Required work: Going line by line through the data below, how many lines contain the word "pressurized"? Give only the number.

[Dataset entries]
DFT results

## Zr4Rh4Sb3As [P-43m]
GGA-PBEsol results
remark: without LO-TO splitting
highest phonon wavenumber at q = 0 (without LO–TO splitting): 234 cm^-1

## CHfMn [No. 189]
PET-OMat-S (machine-learned potential) results
remark: without LO-TO splitting
highest phonon wavenumber at q = 0 (without LO–TO splitting): 504 cm^-1

## As<sub>4</sub>Ga<sub>4</sub>In<sub>3</sub>N<sub>3</sub> [No. 160]
PET-OMat-S (machine-learned potential) results
remark: without LO-TO splitting
highest phonon wavenumber at q = 0 (without LO–TO splitting): 576 cm^-1

## hexagonal B<sub>2</sub>Ta, under uniaxial strain of +1.2% in the [11-20] direction
r²SCAN results
remark: without LO-TO splitting
highest phonon wavenumber at q = 0 (without LO–TO splitting): 801 cm^-1

## SrPb2Se3 [Immm]
PET-OMAD-S (machine-learned potential) results
remark: without LO-TO splitting
highest phonon wavenumber at q = 0 (without LO–TO splitting): 151 cm^-1

## Fe<sub>7</sub>ScZr [No. 8]
MACE-MPA-0 (machine-learned potential) results
remark: without LO-TO splitting
highest phonon wavenumber at q = 0 (without LO–TO splitting): 269 cm^-1

## AuI<sub>6</sub>Na [No. 2]
GGA-PBEsol results
remark: without LO-TO splitting
highest phonon wavenumber at q = 0 (without LO–TO splitting): 182 cm^-1

## Co<sub>3</sub>Ti<sub>4</sub> [No. 148]
PET-OMat-S (machine-learned potential) results
remark: without LO-TO splitting
highest phonon wavenumber at q = 0 (without LO–TO splitting): 294 cm^-1

## C<sub>28</sub>H<sub>30</sub>O<sub>2</sub>S<sub>2</sub> [No. 2], pressurized to 1.5 GPa
HSE06+D3(BJ) results
remark: without LO-TO splitting
highest phonon wavenumber at q = 0 (without LO–TO splitting): 3244 cm^-1

## Hg<sub>4</sub>MgS<sub>5</sub> [No. 186]
SevenNet-0+D3(BJ) (machine-learned potential) results
remark: without LO-TO splitting
highest phonon wavenumber at q = 0 (without LO–TO splitting): 327 cm^-1

## IrKS<sub>2</sub> [No. 164]
MACE-MPA-0+D3(BJ) (machine-learned potential) results
remark: without LO-TO splitting
highest phonon wavenumber at q = 0 (without LO–TO splitting): 335 cm^-1

## CrMo<sub>8</sub> [No. 139]
GGA-PBEsol results
remark: without LO-TO splitting
highest phonon wavenumber at q = 0 (without LO–TO splitting): 265 cm^-1

## AsC<sub>2</sub>Hf<sub>4</sub>Sn [No. 187]
MACE-MPA-0 (machine-learned potential) results
remark: without LO-TO splitting
highest phonon wavenumber at q = 0 (without LO–TO splitting): 423 cm^-1

## WY<sub>2</sub> [No. 139]
GGA-PBEsol results
remark: without LO-TO splitting
highest phonon wavenumber at q = 0 (without LO–TO splitting): 176 cm^-1

## C<sub>28</sub>H<sub>18</sub>N<sub>2</sub>O<sub>2</sub> [No. 14], pressurized to 6 GPa
rVV10 results
remark: without LO-TO splitting
highest phonon wavenumber at q = 0 (without LO–TO splitting): 3378 cm^-1
measured: C28H18N2O2 (P21/c) at ambient pressure: highest zone-centre phonon 3376 cm⁻¹ (powder, infrared absorption in KBr)

## BaO<sub>4</sub>Ru [No. 141]
SevenNet-l3i5 (machine-learned potential) results
remark: without LO-TO splitting
highest phonon wavenumber at q = 0 (without LO–TO splitting): 824 cm^-1

## NdSCl [P4/nmm]
SevenNet-0 (machine-learned potential) results
remark: without LO-TO splitting
highest phonon wavenumber at q = 0 (without LO–TO splitting): 280 cm^-1

## Ba<sub>5</sub>Sn [No. 123]
PET-OMat-S (machine-learned potential) results
remark: without LO-TO splitting
highest phonon wavenumber at q = 0 (without LO–TO splitting): 89 cm^-1

## HfMo<sub>5</sub> [No. 65]
SevenNet-l3i5 (machine-learned potential) results
remark: without LO-TO splitting
highest phonon wavenumber at q = 0 (without LO–TO splitting): 217 cm^-1

## Lu<sub>3</sub>NbO<sub>7</sub> [No. 63]
MACE-MPA-0 (machine-learned potential) results
remark: without LO-TO splitting
highest phonon wavenumber at q = 0 (without LO–TO splitting): 914 cm^-1

## SnGeS2 [R-3m]
LDA results
remark: without LO-TO splitting
highest phonon wavenumber at q = 0 (without LO–TO splitting): 253 cm^-1

## Co<sub>6</sub>FePd [No. 25]
PET-OMat-S (machine-learned potential) results
remark: without LO-TO splitting
highest phonon wavenumber at q = 0 (without LO–TO splitting): 300 cm^-1

## Ir<sub>6</sub>MoNb [No. 187]
PET-OMAD-S (machine-learned potential) results
remark: without LO-TO splitting
highest phonon wavenumber at q = 0 (without LO–TO splitting): 242 cm^-1

## AlAs<sub>2</sub>NSb<sub>2</sub> [No. 164]
PET-OMAD-S (machine-learned potential) results
remark: without LO-TO splitting
highest phonon wavenumber at q = 0 (without LO–TO splitting): 288 cm^-1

Task response: 2